◆ **Instructions to follow**: Within the data that follows, how many lines contain the word "Immm"? Reply with only the number.

◆ **Input data**:

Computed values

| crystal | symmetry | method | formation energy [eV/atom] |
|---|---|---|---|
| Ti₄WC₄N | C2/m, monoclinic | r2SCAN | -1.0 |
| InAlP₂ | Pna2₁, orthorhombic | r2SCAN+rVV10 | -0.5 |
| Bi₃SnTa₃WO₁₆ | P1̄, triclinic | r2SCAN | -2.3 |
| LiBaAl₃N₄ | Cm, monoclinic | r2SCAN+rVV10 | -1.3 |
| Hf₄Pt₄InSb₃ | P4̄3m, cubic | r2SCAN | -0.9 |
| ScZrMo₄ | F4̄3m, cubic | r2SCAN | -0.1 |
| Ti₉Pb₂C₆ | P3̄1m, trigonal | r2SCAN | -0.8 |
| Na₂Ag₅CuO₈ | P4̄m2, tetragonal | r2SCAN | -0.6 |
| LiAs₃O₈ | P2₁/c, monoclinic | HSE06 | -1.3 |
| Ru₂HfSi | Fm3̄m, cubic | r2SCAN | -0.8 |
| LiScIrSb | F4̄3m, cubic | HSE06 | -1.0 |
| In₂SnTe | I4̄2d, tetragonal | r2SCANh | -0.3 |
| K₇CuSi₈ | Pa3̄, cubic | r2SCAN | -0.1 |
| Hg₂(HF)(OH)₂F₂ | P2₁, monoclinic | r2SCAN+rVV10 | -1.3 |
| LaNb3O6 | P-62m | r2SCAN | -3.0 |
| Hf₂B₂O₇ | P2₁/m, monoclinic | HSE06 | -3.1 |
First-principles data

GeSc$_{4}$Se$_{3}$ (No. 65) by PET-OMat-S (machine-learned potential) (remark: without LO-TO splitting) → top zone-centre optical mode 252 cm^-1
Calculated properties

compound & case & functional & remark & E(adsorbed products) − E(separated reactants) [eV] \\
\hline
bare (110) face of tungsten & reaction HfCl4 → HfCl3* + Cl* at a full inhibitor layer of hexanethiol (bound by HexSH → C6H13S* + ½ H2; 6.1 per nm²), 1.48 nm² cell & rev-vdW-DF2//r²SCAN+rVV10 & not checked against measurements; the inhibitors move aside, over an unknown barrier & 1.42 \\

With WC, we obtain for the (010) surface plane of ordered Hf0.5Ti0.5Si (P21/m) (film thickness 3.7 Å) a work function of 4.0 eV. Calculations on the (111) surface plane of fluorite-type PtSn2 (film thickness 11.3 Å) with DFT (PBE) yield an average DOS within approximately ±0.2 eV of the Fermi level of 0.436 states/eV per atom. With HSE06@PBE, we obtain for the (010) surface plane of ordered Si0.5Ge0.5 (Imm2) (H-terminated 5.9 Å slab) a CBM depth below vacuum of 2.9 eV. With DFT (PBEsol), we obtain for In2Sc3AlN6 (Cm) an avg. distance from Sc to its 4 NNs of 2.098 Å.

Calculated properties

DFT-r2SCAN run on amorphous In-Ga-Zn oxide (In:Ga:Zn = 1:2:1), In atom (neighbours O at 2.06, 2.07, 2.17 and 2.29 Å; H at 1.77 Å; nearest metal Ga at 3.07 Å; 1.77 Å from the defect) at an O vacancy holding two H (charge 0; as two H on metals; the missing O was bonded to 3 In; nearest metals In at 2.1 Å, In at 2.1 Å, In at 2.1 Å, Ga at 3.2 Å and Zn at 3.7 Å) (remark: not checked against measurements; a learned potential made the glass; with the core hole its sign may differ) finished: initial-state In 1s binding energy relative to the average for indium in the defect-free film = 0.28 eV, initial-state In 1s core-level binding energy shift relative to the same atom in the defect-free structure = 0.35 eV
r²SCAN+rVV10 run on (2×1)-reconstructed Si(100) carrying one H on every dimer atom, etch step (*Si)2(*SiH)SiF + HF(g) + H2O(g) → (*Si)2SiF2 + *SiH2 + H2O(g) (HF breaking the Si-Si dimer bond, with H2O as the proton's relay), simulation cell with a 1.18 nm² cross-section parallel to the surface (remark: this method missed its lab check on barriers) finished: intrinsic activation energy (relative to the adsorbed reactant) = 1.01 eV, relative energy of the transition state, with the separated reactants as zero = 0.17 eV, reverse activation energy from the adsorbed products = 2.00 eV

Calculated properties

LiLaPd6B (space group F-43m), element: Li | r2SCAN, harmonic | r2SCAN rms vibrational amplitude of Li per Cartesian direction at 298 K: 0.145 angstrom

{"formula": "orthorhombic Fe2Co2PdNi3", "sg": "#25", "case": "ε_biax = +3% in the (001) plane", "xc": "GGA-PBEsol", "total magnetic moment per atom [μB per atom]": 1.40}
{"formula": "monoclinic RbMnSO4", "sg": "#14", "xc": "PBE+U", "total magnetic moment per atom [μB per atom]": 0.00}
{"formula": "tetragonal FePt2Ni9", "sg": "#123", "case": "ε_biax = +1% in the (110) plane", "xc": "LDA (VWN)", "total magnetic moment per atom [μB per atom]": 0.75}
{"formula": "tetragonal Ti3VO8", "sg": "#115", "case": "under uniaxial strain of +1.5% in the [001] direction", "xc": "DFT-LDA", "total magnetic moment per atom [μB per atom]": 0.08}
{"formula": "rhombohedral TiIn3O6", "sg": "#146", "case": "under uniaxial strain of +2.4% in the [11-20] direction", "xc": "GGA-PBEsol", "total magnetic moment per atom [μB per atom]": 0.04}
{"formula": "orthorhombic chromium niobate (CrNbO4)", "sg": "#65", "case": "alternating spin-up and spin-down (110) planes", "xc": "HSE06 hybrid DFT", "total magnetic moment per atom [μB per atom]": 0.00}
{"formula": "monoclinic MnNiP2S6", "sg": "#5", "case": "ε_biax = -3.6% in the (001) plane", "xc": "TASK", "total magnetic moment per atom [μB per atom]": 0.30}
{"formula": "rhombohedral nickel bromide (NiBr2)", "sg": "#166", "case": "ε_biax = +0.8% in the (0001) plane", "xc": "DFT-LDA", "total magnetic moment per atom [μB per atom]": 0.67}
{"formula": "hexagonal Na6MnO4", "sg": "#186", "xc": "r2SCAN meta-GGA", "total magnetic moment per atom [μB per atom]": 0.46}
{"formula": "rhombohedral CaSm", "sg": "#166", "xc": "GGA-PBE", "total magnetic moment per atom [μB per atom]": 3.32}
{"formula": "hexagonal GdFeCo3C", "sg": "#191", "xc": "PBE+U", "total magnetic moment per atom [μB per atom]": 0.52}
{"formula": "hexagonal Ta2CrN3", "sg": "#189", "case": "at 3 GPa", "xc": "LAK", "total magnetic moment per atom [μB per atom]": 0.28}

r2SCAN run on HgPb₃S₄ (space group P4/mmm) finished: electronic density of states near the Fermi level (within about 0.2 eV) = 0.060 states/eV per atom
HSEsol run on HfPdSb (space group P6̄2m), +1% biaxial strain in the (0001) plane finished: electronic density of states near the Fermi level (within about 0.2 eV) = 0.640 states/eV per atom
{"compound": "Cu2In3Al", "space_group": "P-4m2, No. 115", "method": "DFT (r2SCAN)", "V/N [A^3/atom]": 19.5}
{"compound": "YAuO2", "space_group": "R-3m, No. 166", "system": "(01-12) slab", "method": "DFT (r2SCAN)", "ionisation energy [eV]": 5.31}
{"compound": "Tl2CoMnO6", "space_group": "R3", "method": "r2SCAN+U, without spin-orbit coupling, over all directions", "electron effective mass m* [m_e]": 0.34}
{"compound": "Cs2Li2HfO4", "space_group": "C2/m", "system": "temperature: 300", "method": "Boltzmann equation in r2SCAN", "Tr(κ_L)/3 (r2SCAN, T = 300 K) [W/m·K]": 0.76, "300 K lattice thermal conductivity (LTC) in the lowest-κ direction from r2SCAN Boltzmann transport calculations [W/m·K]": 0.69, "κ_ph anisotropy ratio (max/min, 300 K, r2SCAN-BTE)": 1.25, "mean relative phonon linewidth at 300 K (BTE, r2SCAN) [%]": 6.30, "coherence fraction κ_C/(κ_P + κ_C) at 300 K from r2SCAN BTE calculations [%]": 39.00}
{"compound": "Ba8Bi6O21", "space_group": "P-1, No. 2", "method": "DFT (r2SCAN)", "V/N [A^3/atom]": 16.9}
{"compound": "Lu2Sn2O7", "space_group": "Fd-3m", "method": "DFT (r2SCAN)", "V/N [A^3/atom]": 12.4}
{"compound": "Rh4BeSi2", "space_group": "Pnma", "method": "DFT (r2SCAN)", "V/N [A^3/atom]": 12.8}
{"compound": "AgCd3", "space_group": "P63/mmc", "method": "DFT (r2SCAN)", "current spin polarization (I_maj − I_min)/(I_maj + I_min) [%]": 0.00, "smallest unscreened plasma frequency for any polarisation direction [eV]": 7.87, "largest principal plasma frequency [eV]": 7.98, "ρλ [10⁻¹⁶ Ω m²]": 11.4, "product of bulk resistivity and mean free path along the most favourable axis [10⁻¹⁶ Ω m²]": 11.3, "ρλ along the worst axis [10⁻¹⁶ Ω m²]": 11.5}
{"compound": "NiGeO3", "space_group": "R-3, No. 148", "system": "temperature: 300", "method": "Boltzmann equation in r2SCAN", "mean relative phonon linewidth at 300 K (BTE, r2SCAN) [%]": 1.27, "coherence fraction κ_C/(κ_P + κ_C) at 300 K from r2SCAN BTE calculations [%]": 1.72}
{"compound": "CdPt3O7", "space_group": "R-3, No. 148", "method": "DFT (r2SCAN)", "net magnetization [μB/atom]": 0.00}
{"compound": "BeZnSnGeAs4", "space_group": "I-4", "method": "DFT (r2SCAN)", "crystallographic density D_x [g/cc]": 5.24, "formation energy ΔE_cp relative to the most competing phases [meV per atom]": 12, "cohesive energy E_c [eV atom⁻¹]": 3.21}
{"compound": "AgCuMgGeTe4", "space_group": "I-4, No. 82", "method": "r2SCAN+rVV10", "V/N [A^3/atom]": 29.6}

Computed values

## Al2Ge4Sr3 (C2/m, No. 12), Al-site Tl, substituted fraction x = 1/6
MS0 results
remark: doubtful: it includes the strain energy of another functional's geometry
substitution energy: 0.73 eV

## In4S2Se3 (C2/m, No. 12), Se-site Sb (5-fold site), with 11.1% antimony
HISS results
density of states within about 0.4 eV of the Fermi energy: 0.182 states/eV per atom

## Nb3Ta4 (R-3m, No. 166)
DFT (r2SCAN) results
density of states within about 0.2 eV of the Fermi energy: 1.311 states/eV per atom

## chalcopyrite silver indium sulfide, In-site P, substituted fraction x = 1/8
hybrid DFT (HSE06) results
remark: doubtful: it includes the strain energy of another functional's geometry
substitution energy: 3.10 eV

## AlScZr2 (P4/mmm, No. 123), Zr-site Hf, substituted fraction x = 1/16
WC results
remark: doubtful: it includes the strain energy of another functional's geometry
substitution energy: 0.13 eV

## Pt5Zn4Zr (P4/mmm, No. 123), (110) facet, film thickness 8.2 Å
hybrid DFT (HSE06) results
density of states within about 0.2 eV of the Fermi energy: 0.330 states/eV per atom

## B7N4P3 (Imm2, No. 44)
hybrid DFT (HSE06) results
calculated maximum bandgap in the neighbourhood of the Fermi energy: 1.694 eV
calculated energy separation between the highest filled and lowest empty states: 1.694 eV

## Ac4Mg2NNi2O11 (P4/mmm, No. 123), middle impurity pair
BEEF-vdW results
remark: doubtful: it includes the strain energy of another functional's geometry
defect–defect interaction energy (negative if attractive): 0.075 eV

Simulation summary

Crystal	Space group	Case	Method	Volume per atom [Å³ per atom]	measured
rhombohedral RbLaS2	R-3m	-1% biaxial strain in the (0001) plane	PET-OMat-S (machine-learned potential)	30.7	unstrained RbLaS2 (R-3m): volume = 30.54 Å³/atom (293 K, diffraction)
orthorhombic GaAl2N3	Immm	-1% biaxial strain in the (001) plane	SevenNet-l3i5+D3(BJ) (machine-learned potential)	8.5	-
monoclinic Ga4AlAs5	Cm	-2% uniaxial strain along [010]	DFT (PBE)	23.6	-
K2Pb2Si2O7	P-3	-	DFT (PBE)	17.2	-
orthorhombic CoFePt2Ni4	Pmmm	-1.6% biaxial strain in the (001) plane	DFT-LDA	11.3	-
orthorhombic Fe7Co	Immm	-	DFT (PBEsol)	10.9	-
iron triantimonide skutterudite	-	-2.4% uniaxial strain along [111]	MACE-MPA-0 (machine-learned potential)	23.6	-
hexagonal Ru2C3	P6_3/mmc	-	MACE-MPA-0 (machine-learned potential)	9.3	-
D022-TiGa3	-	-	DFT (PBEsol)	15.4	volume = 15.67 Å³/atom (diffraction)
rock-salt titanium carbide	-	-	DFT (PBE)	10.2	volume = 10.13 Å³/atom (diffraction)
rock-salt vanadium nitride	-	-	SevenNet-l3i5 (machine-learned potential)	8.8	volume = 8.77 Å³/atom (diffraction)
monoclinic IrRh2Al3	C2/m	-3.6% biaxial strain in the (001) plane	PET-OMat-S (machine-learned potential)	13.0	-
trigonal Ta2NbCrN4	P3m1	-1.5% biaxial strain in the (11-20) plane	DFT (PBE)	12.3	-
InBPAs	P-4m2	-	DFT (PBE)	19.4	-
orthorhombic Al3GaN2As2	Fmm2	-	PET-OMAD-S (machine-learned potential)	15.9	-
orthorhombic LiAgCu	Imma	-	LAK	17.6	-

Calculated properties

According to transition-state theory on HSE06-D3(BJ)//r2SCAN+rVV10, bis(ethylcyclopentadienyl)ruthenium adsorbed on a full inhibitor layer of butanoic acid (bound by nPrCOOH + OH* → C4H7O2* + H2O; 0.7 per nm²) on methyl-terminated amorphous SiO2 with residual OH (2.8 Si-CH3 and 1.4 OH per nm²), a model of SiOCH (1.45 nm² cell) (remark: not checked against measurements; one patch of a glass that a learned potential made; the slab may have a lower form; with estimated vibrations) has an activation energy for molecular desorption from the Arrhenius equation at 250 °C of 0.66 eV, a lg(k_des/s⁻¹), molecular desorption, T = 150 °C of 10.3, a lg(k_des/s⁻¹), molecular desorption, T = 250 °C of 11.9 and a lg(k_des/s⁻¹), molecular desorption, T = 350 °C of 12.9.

◆ **Answer to this exercise**: 2